The Winners and Losers of Manitoba’s Climate and Green Plan

By Kate Jackman-Atkinson, Neepawa Banner & Press

Solar Panels - Wind Farm

NEEPAWA, Man. — A provincial carbon tax is coming and for better and worse, it will have an impact on rural Manitobans. While we know how much we will pay and when, one big question remains — what will happen to the projected $260 million the province is expecting to collect annually? Right now, Manitobans can have their say, but it won’t last long.

One of the major benefits of the Made in Manitoba climate and green plan, announced about a month ago, is that it allows that money to spent according to Manitoba’s priorities, not those of Ottawa. In announcing the plan, Premier Brian Pallister said that it wouldn’t just be dumped into general revenue, it would be spent in ways that help Manitoba achieve the initiatives sent forward in the plan. To that end, a survey is currently available asking Manitobans how they would like to see the money used.

Rural Manitobans have the most to both gain and lose under the climate and green plan.
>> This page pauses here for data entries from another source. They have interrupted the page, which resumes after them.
{"formula": "Li8VO6", "sg": "R-3, #148", "xc": "r2SCAN", "cell volume per atom [Å^3/atom]": 8.1}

Simulation summary

dehydrated amorphous SiO2 with strained, exposed Si sites and 1.4 free OH/nm², C atom (bonded to 3 H and O) of intact adsorbed SiMe3(OMe), coverage 0.69 per nm² / HSE06 ΔSCF on r²SCAN+rVV10 geometries (remark: its lab check passed, but had no case like this; one small patch, and a learned potential made the glass; the surface is metastable, as it has a lower form) / core-level C 1s binding energy (from the vacuum level of the adsorbate-free surface, calibrated to one measured line) 293.26 eV
amorphous form of InGaZnO4, Ga atom (bonded to 4 O; 3.73 Å from the defect) at an O vacancy (charge 0; the missing O was bonded to 3 In and 1 Zn; nearest metals In at 1.7 Å, Zn at 1.7 Å, In at 2.3 Å, In at 2.6 Å and Ga at 3.6 Å) / r²SCAN (remark: not checked against measurements; a learned potential made the glass; with the core hole its sign may differ) / initial-state Ga 1s binding-energy shift (relative to its element's mean in the defect-free film) -0.11 eV / initial-state Ga 1s binding-energy shift (relative to the same atom without the defect) -0.05 eV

Calculated properties

When Ga$_2$SSe$_2$ (space group Cc) is calculated with DFT-PBEsol, the heat of formation is -0.60 eV/atom. We ran rVV10 on Zr$_2$IrNi$_3$Si$_4$ (space group P$\bar{4}$m2) (remark: doubtful: it includes the strain energy of another functional's geometry) and found that its heat of formation is -0.73 eV/atom. We ran DFT-r2SCAN on MgGeSe$_2$ (space group P4/mmm) and found that its heat of formation is -0.79 eV/atom. When Nb$_4$Fe$_2$NiPtSn$_4$ (space group I$\bar{4}$) is calculated with DFT-r2SCAN, the heat of formation is -0.29 eV/atom. We ran SCAN+rVV10 on Ca2ScPd4Ge3 (space group P-4m2) and found that its heat of formation is -0.89 eV/atom. When In$_4$GaP$_5$ (space group I$\bar{4}$) is calculated with DFT-PBEsol, the heat of formation is -0.24 eV/atom. We ran r2SCAN+D3(BJ) on Zr8Rh (space group I4/mmm) and found that its heat of formation is -0.12 eV/atom. When hexagonal LiCoO2 (space group #194) is calculated with DFT-PBEsol, the heat of formation is -1.55 eV/atom. As measured, LiCoO2 (R-3m) has a formation enthalpy of -679.6 kJ/mol, or -1.761 eV/atom (powder, 300 K). We ran vdW-DF2 on FeCo$_2$Pt$_4$Ni (space group P2/m) (remark: doubtful: it includes the strain energy of another functional's geometry) and found that its heat of formation is 0.05 eV/atom. When VMn$_3$Se$_6$ (space group R$\bar{3}$) is calculated with DFT-PBEsol, the heat of formation is -0.51 eV/atom. When Nb$_2$Cr$_3$Mo$_4$ (space group P$\bar{3}$m1) is calculated with MACE-MPA-0 (machine-learned potential), the heat of formation is 0.06 eV/atom. When ZrS2Br2 (space group C2/m) is calculated with rev-vdW-DF2, the heat of formation is -1.43 eV/atom. When PdSe2Br6 (space group P-1) is calculated with SCAN+rVV10, the heat of formation is -0.44 eV/atom. We ran SevenNet-l3i5 (machine-learned potential) on CuZrF$_6$ (space group P$\bar{3}$1c) and found that its heat of formation is -2.87 eV/atom. We ran r2SCAN+D3(BJ) on C14H14Cl2N2OHg (space group P-1) and found that its heat of formation is -0.18 eV/atom. When PbBi2O4 (space group C2/m) is calculated with r2SCAN+rVV10 (remark: doubtful: it relaxed to a cell whose proportions differ from the given one's by over 8%), the heat of formation is -1.15 eV/atom. We ran PET-OMAD-S (machine-learned potential) on Mg3ZnHg2S4Se2 (space group P1) and found that its heat of formation is -0.87 eV/atom. We ran vdW-DF-cx on Ca$_8$BiPTe$_4$Br$_2$ (space group C222) (remark: doubtful: it includes the strain energy of another functional's geometry) and found that its heat of formation is -1.69 eV/atom. We ran DFT-PBEsol on BaAgNaSe$_2$ (space group Cmme) and found that its heat of formation is -1.02 eV/atom. We ran r2SCAN+D3(BJ)-ATM on Zr$_2$NbPtS$_8$ (space group Imm2) and found that its heat of formation is -1.18 eV/atom. When Mn$_3$Fe$_3$Co$_2$Pt$_2$ (space group P4mm) is calculated with BEEF-vdW (remark: doubtful: it relaxed to a cell whose proportions differ from the given one's by over 8%), the heat of formation is -0.08 eV/atom. We ran rMS-RPBEl on Ag$_2$Co$_2$TiSe$_6$ (space group P$\bar{3}$1m) (remark: doubtful: it includes the strain energy of another functional's geometry) and found that its heat of formation is -0.33 eV/atom. We ran DFT-HSE06 on CaF2-type PtAl$_2$ and found that its heat of formation is -1.01 eV/atom. Experimentally, it has a formation enthalpy of -252 kJ/mol (quoted from the de Boer and Pretorius compilations). When BaYCu$_2$Pb$_2$ (space group P$\bar{3}$m1) is calculated with PET-MAD-S 1.6 (machine-learned potential), the heat of formation is -0.47 eV/atom.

formula	space group	case	functional	result
La3CuN3	P4/mmm	-	r²SCAN	density ρ 6.99 g/cm3; energy above the convex hull of competing phases 29 meV per atom; crystal binding energy relative to isolated atoms 5.58 eV/atom; density of states at the Fermi energy 0.20 per eV per atom
Bi4O7	C2221	no spin	r²SCAN	density ρ 9.21 g/cm3; crystal binding energy relative to isolated atoms 3.80 eV/atom
Hf₃BN₂	Immm, #71	dilute Au impurity	r²SCAN	Au solution energy E_sol 2.91 eV; solution energy of Au at the solubility limit 3.98 eV; misfit volume of Au 14.2 Å3
NiPrSb	P6₃/mmc, #194	-	r²SCAN	density ρ 7.69 g/cm3; energy above the convex hull of competing phases 50 meV per atom; density of states at the Fermi energy 0.45 per eV per atom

SiI4 adsorbed on the bare (0001) facet of Ru, coverage 0.99 per nm², reacted: split into Si (on Ru) and 4 × I (on Ru), 4 I-Si bonds opened by rev-vdW-DF2 -> shortest bond from adsorbate Si to surface Ru 2.32 Å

Calculated properties

RPBE gives GeInO₇ScSi in P1, No. 1 (remark: doubtful: it includes the strain energy of another functional's geometry) an energy of mixing from ScInGe2O7 and ScInSi2O7 in the C2 structure of 5.766 meV/atom.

Simulation summary

| Formula | Space group | Method | Bulk modulus K [GPa] |
|---|---|---|---|
| InScO3 | R32 | MACE-MPA-0 (machine-learned potential) | 160 |
| Li8H6O6BrCl | Pm | SevenNet-0 (machine-learned potential) | 18 |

DFT results

The nitrogen-aluminum pair (N_O–Al_Hf) in monoclinic HfO2 [P2_1/c] (charge +3, spin 1/2, on the O site with 3 Hf at a mean 2.08 Å, about C1 symmetry, nucleus: O with 1 N at 1.35 Å and 2 Hf at 2.16 to 2.29 Å, 1.35 Å from the atom with the most spin) was studied in HSE06, where its principal component of A(¹⁷O) with the smallest absolute value equals 8.27 MHz, its ¹⁷O HFC principal value Aii (second largest in magnitude) equals 10.6 MHz, its largest-magnitude principal value of the ¹⁷O hyperfine tensor equals -52.2 MHz and its core-polarization contribution to the ¹⁷O isotropic hyperfine coupling constant equals 14.3 MHz.
The vacancy-vacancy pair (V_O–V_O) in alpha-Al2O3 (charge -1, spin 1/2, about Ci symmetry, nucleus: O with 4 Al at 1.86 to 1.96 Å, 3.84 Å from the atom with the most spin, mean of 2 alike) was studied in HSE06, where its principal component of A(¹⁷O) with the smallest absolute value equals -13.7 MHz, its ¹⁷O HFC principal value Aii (second largest in magnitude) equals -13.7 MHz, its largest-magnitude principal value of the ¹⁷O hyperfine tensor equals -17.3 MHz and its core-polarization contribution to the ¹⁷O isotropic hyperfine coupling constant equals 0.57 MHz.
The vacancy-vacancy pair (V_O–V_O) in quartz (SiO2) [P3_221] (charge -1, spin 1/2, about C2 symmetry, nucleus: O with 2 Si at 1.61 Å, 3.67 Å from the atom with the most spin, mean of 2 alike) was studied in HSE06, where its principal component of A(¹⁷O) with the smallest absolute value equals -5.37 MHz, its ¹⁷O HFC principal value Aii (second largest in magnitude) equals -5.44 MHz, its largest-magnitude principal value of the ¹⁷O hyperfine tensor equals -7.44 MHz and its core-polarization contribution to the ¹⁷O isotropic hyperfine coupling constant equals 0.31 MHz.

We can’t park our cars and take the bus to work and most of us can’t realistically bike or walk either. A carbon tax on fuel will impact us and there’s very little we can do to mitigate the added cost, we can buy more efficient vehicles, but we still have to drive. Additionally, we can make our homes more efficient, but no matter how snug they are, many of us will still have to consume power to keep our yard lights and heated water bowls running.

On the flip side, we have a lot to offer in terms of carbon sequestration and ecological goods and services. The land that can absorb all that carbon and hold back flood water isn’t located in Winnipeg, it’s located across rural Manitoba. We have the potential to get paid for the work we can do, and are doing, but only if enough of us tell the government that it should be a priority.

I took the survey this week and it’s extremely important for all rural Manitobans to do the same. To start with, I noticed the lack of options targeted at those beyond the perimeter. Most of the survey follows a rigid multiple-choice structure, covering three categories: helping households; investing in green projects and clean growth; and adapting to climate change. Many of the choices just don’t have much to offer rural Manitobans.

For example, under “Investing in green projects and clean growth,” I would expect to see initiatives like incentives for maintaining or expanding wetlands or grasslands, which act as carbon sinks and fight erosion and flooding. Instead, respondents are asked to rank five potential projects: build more bike trails and bike lanes, create a clean technology fund for business innovation, buy more electric busses, build electric vehicle charging stations and establish a green jobs youth corps. Bike trails and electric busses have nothing to offer rural Manitobans wanting to reduce their carbon footprint and the other three options are tangential at best. Not only is there no option to support those wanting to make their agricultural operations more ecologically beneficial, there is nothing to recognize or reward the work people are already doing.

If rural Manitobans do only one thing this week, it’s imperative that they complete the form and make our voices heard. The urban environmentalists and lobby groups will most certainly have their say and if we don’t contribute to the solution, we can’t complain when it fails to properly take into account those beyond the perimeter.